Courage to Challenge the Great TRIFR and LTIFR Delusion
It was Marx (The German Ideology) who said ‘as individuals express their life, so they are’. At the heart of this aphorism is the idea that what is normalized in a culture comprises what the culture is.
One of the things that have become normalized in the culture of safety is the delusion that safety can be measured. What is even more delusional is the idea that ‘attributed’ measures like TRIFR and LTI actually have meaning. Unfortunately, once things are anchored into a culture they are nearly impossible to remove, despite their dangerous by-products. The delusion of ‘measures’ is also sustained by safety academia and texts that anchor such mythology and then defend it. Indeed, to even challenge or question TRIFR or LTI measures is considered sacrilege in the church of safety. I discovered this recently when I spoke at an SIA conference and dared to challenge the safety curriculum in Australia (https://safetyrisk.net/isnt-it-time-we-reformed-the-whs-curriculum/). All I received in return was no questions, not debate and not dialogue but, total denial.

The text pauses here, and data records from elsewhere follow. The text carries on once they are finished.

Within GGA-PBEsol, a cadmium dopant on a silver site (site 3 of 4) in Ag2F5 (P-1) (site fraction 1/8) is found to have a density of electronic states g(E) within roughly 0.4 eV on either side of the Fermi level of 0.264 states/eV per atom.

A neutral germanium-on-indium antisite (5-fold site) in In3GeO6 (Cmc21) (40 atoms per supercell, pure elements as reference) was studied in LAK (remark: doubtful: it includes the strain energy of another functional's geometry), where its E_f equals 0.91 eV.

Within HSE06 hybrid DFT, a gallium dopant on a zinc site in a sheet of ZnSnSSe (site fraction 1/9) (remark: doubtful: the k-mesh, or the interpolation on it, may be too coarse) is found to have a net spin magnetization integrated over the cell of 1 μB.

Within MACE-MPA-0 (machine-learned potential), ordered CdSe0.2Te0.8 (I-4m2) is found to have a bulk modulus B_0 of 34 GPa.

Within HSEsol, NiAg2Al4 (I4mm) is found to have a density of electronic states g(E) within roughly 0.2 eV on either side of the Fermi level of 0.367 states/eV per atom.

Within HSE06 hybrid DFT, the (100) surface of Cu2AlBS4 (I-4) (5.1 Å film) (remark: doubtful: the cells may differ in a second way, such as a distortion that only some of them made, so their differences needn't come from the stated change) is found to have a calculated band gap of 2.70 eV.

The (100) surface of Fe3Pt (I4/mmm) (9.1 Å film) was studied in DFT-LDA, where its total magnetic moment per atom equals 2.07 μ_B/atom.

Within HSE06 hybrid DFT, a germanium dopant on an arsenic site (6-fold site) in Zn4As2Se (Cmcm) (site fraction 1/8) is found to have a calculated largest spacing between adjacent energy levels near the Fermi level of 0.761 eV and a calculated HOMO-LUMO gap of 0.000 eV.

HfRhPtZn (I-4m2) was studied in GGA-PBEsol, where its density of electronic states g(E) within roughly 0.4 eV on either side of the Fermi level equals 0.296 states/eV per atom.

Within r2SCAN meta-GGA, a neutral Ni vacancy (13-fold site) in Ni5As2 (C2/c) (28-atom cell, Ni-rich) is found to have an E_f of 0.25 eV.

Within r2SCAN meta-GGA, cubic Sc2O3 (Ia-3) is found to have a unit cell dimension a of 9.836 angstrom. As measured, Sc2O3 (Ia-3) has a = 9.79 Å (D5_3 (bixbyite type)).

post-perovskite IrCaO3(110) surface (t_film = 12.1 Å) was studied in GAM (remark: doubtful), where its largest atomic spin magnetic moment equals 0.357 μB.

Within DD-RSH-CAM, Ge2Si5 (I-4m2) is found to have a calculated largest spacing between adjacent energy levels near the Fermi level of 0.891 eV and a calculated HOMO-LUMO gap of 0.891 eV.

Within r2SCAN meta-GGA, a copper dopant on a silver site in Ag2SrSi2 (I4/mmm) (Cu doping level: 25%) is found to have a density of electronic states g(E) within roughly 0.4 eV on either side of the Fermi level of 0.308 states/eV per atom.

ordered Ta0.25Nb0.75O2(001) surface (Immm) (t_film = 3.5 Å) was studied in GGA-PBEsol, where its surface energy σ equals 1.38 J m-2.

CrSi2 (Fddd) was studied in GGA-PBEsol, where its calculated band gap equals 0.00 eV. In the lab, CrSi2 (hexagonal C40, P6222) shows a band gap of 0.4 eV (quoted from earlier experiments).

A neutral native arsenic interstitial in Cs2Sr2AsBi (P4mm) (24 atoms per supercell, pure elements as reference) was studied in r2SCAN meta-GGA, where its E_f equals 0.21 eV.

GaCd2LiSe2S2 (Fmm2) was studied in B1WC (remark: doubtful: it includes the strain energy of another functional's geometry), where its mixing enthalpy with respect to I-42m LiCd2GaS4 and I-42m LiCd2GaSe4 equals 5.264 meV atom⁻¹.

Within HSE06 hybrid DFT, AlLaSiO5 (C2/c) is found to have a V/N of 11.4 Å³ per atom.

Rh3Ru4(0001) surface (P63/m) (t_film = 4.3 Å) was studied in HSE12, where its WF equals 5.18 eV.

Within vdW-DF3-opt2, GaPdO2(11-20) surface (R-3m) (t_film = 4.4 Å) (remark: doubtful: it includes the strain energy of another functional's geometry) is found to have a surface energy σ of 1.51 J m-2.

The (100) surface of Ba3Sr2Ca (Cmmm) (16.6 Å film) was studied in r2SCAN+SOC (remark: doubtful), where its density of electronic states g(E) within roughly 0.2 eV on either side of the Fermi level equals 1.340 states/eV per atom.

Within HSE06 hybrid DFT, TiZr2N(100) surface (Immm) (t_film = 4.9 Å) is found to have a calculated band gap of 0.00 eV.

A neutral vacancy on the hydrogen sublattice (site 4 of 4) in ZnN2H4Te (P21) (32-site supercell) was studied in GGA-PBEsol (remark: doubtful: differences from other cells or methods may come from unequal k-meshes, smearings or other settings), where its largest atomic spin magnetic moment equals 0.235 μB.

A neutral Mn vacancy in CrMn2C (Cmcm) (24-atom cell, from the pure elements) was studied in GGA-PBEsol, where its E_f equals 2.31 eV.

A neutral vacancy on the sulfur sublattice (site 1 of 4) in Zn4S2SeTe (P3m1) (48 atoms per supercell, pure elements as reference) was studied in HSE06 hybrid DFT (remark: doubtful: it includes the strain energy of another functional's geometry), where its E_f equals 3.73 eV.

NiSeO3(100) surface (Pnma) (t_film = 5.8 Å) was studied in r2SCAN meta-GGA (remark: not the ground state), where its surface energy σ equals 0.62 J m-2.

A neutral vacancy on the molybdenum sublattice (next to 6 Mo, 3 Ni and 3 Ru) in NiRu2Mo3 (P-6m2) (54 atoms per supercell, pure elements as reference) was studied in SevenNet-0 (machine-learned potential), where its E_f equals 1.55 eV.

Within r2SCAN meta-GGA, a gallium dopant on an aluminum site in AlCu6Ti (Pmm2) (site fraction 1/4) (remark: doubtful: it includes the strain energy of another functional's geometry) is found to have a ΔE_sub of 0.53 eV.

Within N12, In3Y4Mg (I4/mmm) (remark: doubtful: it includes the strain energy of another functional's geometry) is found to have a formation energy from the elements of -0.43 eV/atom.

Al4CuAg2Ir (P3m1) was studied in SG4, where its density of electronic states g(E) within roughly 0.4 eV on either side of the Fermi level equals 0.247 states/eV per atom.

Within HSE06 hybrid DFT, the (10-11) surface of Ta12Cr (R-3m) (13.8 Å film) is found to have a WF of 4.16 eV.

Recently the originator (Tom DeMarco) of the aphorism ‘you can’t control what you can’t measure’ retracted and recanted what he said (https://www.computer.org/cms/ComputingNow/homepage/2009/0709/rW_SO_Viewpoints.pdf ). Finally, after all these years Demarco an engineer, discovered that higher order goals can’t be measured and that his aphorism was a delusion. Not to worry, safety wants to believe it anyway.
We can add to the grand delusion, the continued belief in safety that gives meaning to matrices, pyramids and curves (https://safetyrisk.net/calculators-matrices-and-mumbo-jumbo-risk-assessment/). Of course, none of these are measures anyway.
What is even worse is the fear that overcomes safety people when I suggest these things ought to be challenged. I recently did some training and one of the GMs present agreed totally that TRIFR was a delusion but made it quite clear that she could not speak up about it in her organization. This is exactly how religious dogma works. It no longer matters what is true or what makes sense, one cannot challenge the politics associated with the delusion.
What a sorry state safety has been take too by the mechanistic paradigm that governs the safety industry. How sad that people even use the word ‘profession’ to describe this dumb down activity. How sad that risk aversion has been substituted for learning, that numbers have been substituted for people and that delusion has been substituted for reality.
Alex says
Interesting that with all business, safety works until it doesn’t. Then once it doesn’t (i.e an incident has occurred) the statistics start moving and people get quite excited. I have a mantra “you don’t see the incidents you prevent” and safety is about preventing incidents but it seems these statistics are produced for the sake of presenting safety statistics.